Storm-clouds had been gathering about one great snow-covered peak, far in the distance. These clouds spread and darkened, moving rapidly forward. We had taken the hint and were already making all possible haste toward the town, hoping to reach it before the storm broke. But it was useless. Long before we had gained the edge of the valley the rain had commenced in the mountains—small local storms, resembling delicate violet-coloured veils, hung in the dense pall of the clouds. There were far flashes of lightning, and the subdued roar of distant thunder, rapidly growing louder as the storm approached. Unable to escape a drenching, we paused a moment to wonder at the sight; to marvel—and shrink a little too—at the wild, incessant lightning.
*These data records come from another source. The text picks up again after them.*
Cd₂Ge₃O₈ (space group C2/m), ε_[100] = -1.2%, uniaxial; DFT-PBEsol (remark: doubtful); hole mass (harmonic mean over directions) 1.811 m_e
Li6Sr4TaNbN8 (space group C2); rMGGAC; hole mass (harmonic mean over directions) 1.869 m_e
C₉H₆FNO₃Te (space group P-1); rVV10 (remark: doubtful); hole mass (harmonic mean over directions) 2.630 m_e
rutile NiF2 (space group P42/mnm); MS-B86bl (remark: not the ground state); hole mass (harmonic mean over directions) 1.877 m_e; largest spin moment on one atom 1.773 μB; vs measured: ordered moment = 2 μB (rutile, for Ni)
1T-hafnium(IV) selenide, ε_[1-100] = +4.5%, uniaxial; r2SCAN+rVV10; hole mass (harmonic mean over directions) 0.552 m_e; energy relative to the unstrained cell 17.84 meV/atom; uniaxial stress, positive in tension 5.018 GPa
Sr3SnTe4 (space group Pmm2); mBJ; hole mass (harmonic mean over directions) 0.373 m_e
2H-tungsten(IV) selenide (space group P6₃/mmc), +1.12% shear, axes [11-20] and [1-100]; r2SCAN+rVV10; hole mass (harmonic mean over directions) 0.828 m_e; energy relative to the unstrained cell 0.645 meV/atom; shear stress 0.890 GPa; vs measured: WSe2 (monolayer, P63/mmc): hole mass = 0.45 m_e (monolayer, temperature dependence of Shubnikov-de Haas oscillation amplitude)
zinc selenogallate (ZnGa₂Se₄) (space group Fd-3m); DFT-r2SCAN; hole mass (harmonic mean over directions) 0.568 m_e
BaSrHfS₄ (space group Cmmm), (001) in-plane biaxial strain of +1%; DFT-HSE06 (remark: doubtful); hole mass (harmonic mean over directions) 0.841 m_e
GeH₃BCl₅PSi (space group P2₁/m), P = 1 GPa; rVV10 (remark: doubtful); hole mass (harmonic mean over directions) 1.604 m_e
Pb2HgS2Cl2 (space group C2/m), +3% biaxial strain in the (001) plane, other dimensions held; DFT-PBEsol; hole mass (harmonic mean over directions) 1.497 m_e; energy relative to the unstrained cell 9.942 meV/atom; mean in-plane stress, positive in tension 1.828 GPa
PbHgSe₂ (space group Pmc2₁); GLLB-SC; hole mass (harmonic mean over directions) 0.629 m_e
C₄H₁₀Br₂CuN₁₀ (space group P-1), P = 2 GPa; r2SCAN+rVV10 (remark: doubtful); hole mass (harmonic mean over directions) 2.692 m_e
Na4SrTe2F2 (space group P4/mmm); DFT (LDA); hole mass (harmonic mean over directions) 0.974 m_e
Ge2TeS3 (space group C2), -0.5% uniaxial strain along [010]; DFT-PBEsol (remark: doubtful); hole mass (harmonic mean over directions) 0.859 m_e
Pb₃Cl₄Br₂ (space group P-3m1); r2SCAN+rVV10 (remark: doubtful); hole mass (harmonic mean over directions) 2.006 m_e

The peaks themselves seemed to be tumbling together, such was the continuous roar of thunder, punctuated by frequent deafening crashes.

Then the storm came down upon us. Such torrents of rain we have seldom witnessed: such gusts of driving wind! At times we could scarcely make headway against it, but after most strenuous effort we neared the village. We hoped to find shelter under a bridge, but found innumerable muddy streams running through the planks. So we resumed our plodding, slipping and sliding in the black, bottomless mud.
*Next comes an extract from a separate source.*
First-principles data

PBEsol run on tetragonal GaAuZr4 (P4/mcc), neutral zirconium vacancy, calculated in a cell of 24 atoms finished: DOS near EF (about ±0.4 eV) = 1.113 states/eV per atom
r2SCAN+D3(BJ) run on rhombohedral NbZr4CN4 (R3m), neutral nitrogen vacancy (site 2 of 4), calculated in a cell of 30 atoms finished: DOS near EF (about ±0.4 eV) = 0.346 states/eV per atom
SOGGA11 run on Ti6In6PN2 (C2/m) finished: DOS near EF (about ±0.4 eV) = 0.579 states/eV per atom
r2SCAN+SOC run on tetragonal Pt3IrBa2Ge4 (P-4m2), strontium atom occupying a barium lattice site, site fraction 1/8 finished: DOS near EF (about ±0.4 eV) = 0.523 states/eV per atom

The storm by this time had passed as quickly as it came. Wet to our skins, we crawled into the little store and post-office combined, and found it filled with ranch hands, waiting for the weekly mail. We made a few purchases, wrote some letters, then went to a large boarding-house near by and fortified ourselves with a generous, hot supper.

There were comments by some of the men on our venture, but they lacked the true Green River tang. Here, close to the upper canyons, the unreasonable fear of the rapids gave way to a reasonable respect for them. Here we heard again of the two young men from St. Louis, and the mishaps that had befallen them. Here too we were to hear for the first time of the two Snyders, father and son, and the misfortunes that had overtaken them in Lodore Canyon, twenty years before. We were to hear more of these men later.
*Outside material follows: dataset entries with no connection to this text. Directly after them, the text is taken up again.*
Simulation summary

Task: estimate the DD-r²SCANH result for fergusonite yttrium niobate (C2/c).
Answer: theoretical largest energy gap near the Fermi level 6.063 eV and theoretical energy of the lowest unoccupied state relative to the highest occupied state 6.063 eV
Experimentally, it has a band gap of 4.1 eV.

Task: estimate the HISS result for neutral S_{i} in monoclinic GaIn3Se2S2 (Cm) (calculated in a cell of 24 atoms).
Answer: theoretical largest energy gap near the Fermi level 2.250 eV and theoretical energy of the lowest unoccupied state relative to the highest occupied state 2.250 eV

Q: What does HISS give for P_{Sb} in orthorhombic Ga3In3As5Sb (Pmm2) (1-in-4 replacement)?
A: The theoretical largest energy gap near the Fermi level is 0.910 eV and the theoretical energy of the lowest unoccupied state relative to the highest occupied state is 0.910 eV.

Task: estimate the hybrid DFT (HSE06) result for Zn_{Li} (site 1 of 2) in rhombohedral PbLi2GeCl6 (R3) (1-in-6 replacement).
Answer: theoretical largest energy gap near the Fermi level 3.019 eV, theoretical energy of the lowest unoccupied state relative to the highest occupied state 1.120 eV, total spin magnetic moment of the cell 1 μ_B and largest single-site spin moment (m_max) 0.390 μ_B

Q: What does GW (G₀W₀@r²SCAN) give for trigonal NbTaMgBa3O9 (P3m1)?
A: The theoretical largest energy gap near the Fermi level is 4.724 eV and the theoretical energy of the lowest unoccupied state relative to the highest occupied state is 4.724 eV.

Task: estimate the r²SCAN0 result for Ti_{Se} in β-indium monoselenide (P63/mmc) (1-in-16 replacement).
Answer: theoretical largest energy gap near the Fermi level 1.299 eV and theoretical energy of the lowest unoccupied state relative to the highest occupied state 1.299 eV
Experimentally, undoped InSe (P63/mmc) has a band gap of 1.34 eV (single crystal, 17 K, optical absorption edge).

Task: estimate the DD-r²SCANH result for wurtzite MgTe (P63mc).
Answer: theoretical largest energy gap near the Fermi level 4.162 eV and theoretical energy of the lowest unoccupied state relative to the highest occupied state 4.162 eV
In the lab, MgTe (P63mc) shows a band gap of 3.49 eV (β, wurtzite, direct).

Q: What does r²SCAN+D3(BJ)-ATM give for monoclinic LaKSiS4 (P21)?
A: The theoretical largest energy gap near the Fermi level is 3.106 eV and the theoretical energy of the lowest unoccupied state relative to the highest occupied state is 3.106 eV.

Task: estimate the hybrid DFT (HSE06) result for Bi_{Cr} (site 2 of 2) in monoclinic CrRbCl3 (C2/c) (1-in-8 replacement) (remark: not the ground state).
Answer: theoretical largest energy gap near the Fermi level 1.899 eV, theoretical energy of the lowest unoccupied state relative to the highest occupied state 1.899 eV and largest single-site spin moment (m_max) 3.604 μ_B

Q: What does hybrid DFT (HSE06) give for rhombohedral Ga7P6Sb (R3m)?
A: The theoretical largest energy gap near the Fermi level is 0.635 eV and the theoretical energy of the lowest unoccupied state relative to the highest occupied state is 0.635 eV.

Q: What does hybrid DFT (HSE06) give for Ge_{Al} in cubic aluminium fluoride (Pm-3m) (1-in-16 replacement)?
A: The theoretical largest energy gap near the Fermi level is 5.161 eV, the theoretical energy of the lowest unoccupied state relative to the highest occupied state is 2.006 eV, the total spin magnetic moment of the cell is 1 μ_B and the largest single-site spin moment (m_max) is 0.350 μ_B.
When undoped AlF3 (R-3c) is measured, the band gap is 11.0 eV (approximate value).

Q: What does hybrid DFT (HSE06) give for Ru_{Sr} in tetragonal strontium hafnate (I4/mcm) (1-in-6 replacement)?
A: The theoretical largest energy gap near the Fermi level is 1.792 eV, the theoretical energy of the lowest unoccupied state relative to the highest occupied state is 1.792 eV, the total spin magnetic moment of the cell is 4 μ_B and the largest single-site spin moment (m_max) is 3.392 μ_B.
As measured, undoped SrHfO3 (cubic perovskite, Pm-3m) has a band gap of 6.1 eV.

Task: estimate the hybrid DFT (HSE06) result for Nb_{Cd} in wurtzite-stannite CdCu2SiS4 (1-in-4 replacement).
Answer: theoretical largest energy gap near the Fermi level 1.047 eV, theoretical energy of the lowest unoccupied state relative to the highest occupied state 0.938 eV, total spin magnetic moment of the cell 1 μ_B and largest single-site spin moment (m_max) 0.665 μ_B
In experiments on undoped CdCu2SiS4 (wurtz-stannite, Pmn21), the band gap is 2.45 eV (300 K, indirect).

Task: estimate the hybrid DFT (HSE06) result for Au_{Cd} in α-cadmium diphosphide (1-in-8 replacement).
Answer: theoretical largest energy gap near the Fermi level 1.855 eV and theoretical energy of the lowest unoccupied state relative to the highest occupied state 0.000 eV
Experimentally, undoped CdP2 (phase not stated) has a band gap of 1.93 eV (approximate).

Q: What does hybrid DFT (HSE06) give for Pd_{In} in monoclinic indium niobate (P2/c) (1-in-4 replacement)?
A: The theoretical largest energy gap near the Fermi level is 1.647 eV, the theoretical energy of the lowest unoccupied state relative to the highest occupied state is 1.647 eV, the total spin magnetic moment of the cell is 1 μ_B and the largest single-site spin moment (m_max) is 0.628 μ_B.

Task: estimate the DFT-PBEsol result for Ti substituting for Zr (site 2 of 2) in CaZrGeO5 (P-1) (1 in 4).
Answer: theoretical largest energy gap near the Fermi level 3.357 eV and theoretical energy of the lowest unoccupied state relative to the highest occupied state 3.357 eV

Q: What does GW (G₀W₀@PBE) give for neutral V_{O} (next to 5 Li and 1 Ta) in cubic lithium orthotantalate (I-43m) (calculated in a cell of 32 atoms)?
A: The theoretical largest energy gap near the Fermi level is 3.176 eV and the theoretical energy of the lowest unoccupied state relative to the highest occupied state is 2.710 eV.
When undoped Li3TaO4 (alloy, Fm-3m) is measured, the band gap is 4.65 eV.

Q: What does PBE0 give for a neutral Se-on-S antisite (next to 1 Hf and 2 Pt) in HfPt3S2Se6 (Cm) (24-atom cell)?
A: The theoretical largest energy gap near the Fermi level is 1.205 eV and the theoretical energy of the lowest unoccupied state relative to the highest occupied state is 1.205 eV.

Task: estimate the vdW-DF-C09 result for a neutral Ga vacancy (site 1 of 5) in InGa5P4As2 (Pm) (24-atom cell).
Answer: theoretical largest energy gap near the Fermi level 0.746 eV and theoretical energy of the lowest unoccupied state relative to the highest occupied state 0.000 eV

Task: estimate the HLE17 result for trigonal Pb2MgS2Se (P-3m1).
Answer: theoretical largest energy gap near the Fermi level 1.167 eV and theoretical energy of the lowest unoccupied state relative to the highest occupied state 1.167 eV

Q: What does DFT (r2SCAN) give for Te_{S} in stannite HgCu2GeS4 (1-in-16 replacement)?
A: The theoretical largest energy gap near the Fermi level is 0.203 eV and the theoretical energy of the lowest unoccupied state relative to the highest occupied state is 0.203 eV.
Experiment gives undoped HgCu2GeS4 (high-temperature orthorhombic, Pmn21) a band gap of 1.6 eV.

Task: estimate the hybrid DFT (HSE06) result for Sn_{P} in trigonal GaInPSb (P3m1) (1-in-9 replacement).
Answer: theoretical largest energy gap near the Fermi level 0.540 eV and theoretical energy of the lowest unoccupied state relative to the highest occupied state 0.000 eV

Task: estimate the DD-PBE0 result for In_{Ti} in orthorhombic zinc titanium nitride (Pna21) (1-in-8 replacement) (remark: doubtful: the moment doesn't fit the electron count, so bands are partly filled on this k-mesh).
Answer: theoretical largest energy gap near the Fermi level 3.088 eV, theoretical energy of the lowest unoccupied state relative to the highest occupied state 0.000 eV, total spin magnetic moment of the cell 0.750 μ_B and largest single-site spin moment (m_max) 0.080 μ_B

Q: What does revTPSS give for orthorhombic Ga2Na2GeS6 (Fdd2)?
A: The theoretical largest energy gap near the Fermi level is 3.018 eV and the theoretical energy of the lowest unoccupied state relative to the highest occupied state is 3.018 eV.
In the lab, it shows a band gap of 3.1 eV (orthorhombic).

We made what haste we could back to our boats, soon being overtaken by a horseman, a big-hearted Swede who insisted on carrying our load as long as we were going in his direction. How many just such instances of kindliness we were to experience on our journey down the river! How the West abounds with such men! It was dark when he left us a mile from the river. Here there was no road to follow, and we found that what had been numerous dry gullies before were now streams of muddy water. Two or three of these streams had to be crossed, and we had a disagreeable half hour in a marsh. Finally we reached the river, but not at the point where we had left our boats. We were uncertain whether the camp was above or below us, and called loudly for Jimmy, but received no answer.

Emery felt sure that camp was upstream. So upstream we went, keeping back of the bushes that fringed the banks, carefully searching for a sign. After a few minutes' hunt we heard a sound: a subdued rumble, not unlike the distant thunder heard that afternoon, or of boats being dragged over the pebbles. What could it be? We listened again, carefully this time, and discovered that it came from a point about thirty feet away, on the opposite side of the bushes. It could be only one thing. Jimmy's snore had brought us home!

Hurriedly securing some dry clothes from the rubber sacks, which contained our sleeping-bags as well, we made a quick change, and slid into the beds, inflating the air mattresses with our lungs after we were inside. Then we lay down contentedly to rest.